### Passage to read
::::::::

Question

Consider a concave mirror and a convex lens (refractive index = 1.5) of focal length 10 cm each, separated by a distance of 50 cm in air (refractive index = 1) as shown in the figure. An object is placed at a distance of 15 cm from the mirror. Its erect image formed by this combination has magnification $M_1$. When the set-up is kept in a medium of refractive index 7/6, the magnification becomes $M_2$. The magnitude $\left|\frac{M_2}{M_1}\right|$ is (give answer upto two decimal place)

Answer 1

The first image from reflection by spherical concave mirror can be found from mirror formula:
$\frac{1}{v}+\frac{1}{u}=\frac{1}{f}$...(i)
For concave surface: u=-15 cm, f=-10 cm
Substituting in equation (i)
$\frac{1}{v}+\frac{1}{-15}=\frac{1}{-10}=\frac{1}{v}=\frac{10-15}{150}\Rightarrow v=-30cm$
the magnification is given as $m=-\frac{v}{u}=-\frac{-30}{-15}=-2$
The first image will act as object for lens and it's position can be found using lens formula
$\frac{1}{v}-\frac{1}{u}=\frac{1}{f}$...(ii)
For concave surface: u=-20 cm, f=10 cm
Substituting in equation (ii)

::::::::

### Aim of the task
According to the passage on the concave mirror and convex lens, what distance separates the mirror from the lens?

### Source material

::::::::

# A fitted model's guesses for known or invented materials

Calculations on the interchange of one Zn atom and one Al atom in Al5 Gd5 Ge2 Zn3 (P2, No. 3) (charge: 0) with ML-r2SCAN yield a formation energy of a close antisite pair of 0.1 eV. Calculations on the interchange of one F atom and one Na atom in F6 Li1 Na1 Re1 (P-31c, No. 163) (charge: 0) with ML-r2SCAN yield a formation energy of a close antisite pair of 3.7 eV.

::::::::

### Finished exercise
50 cm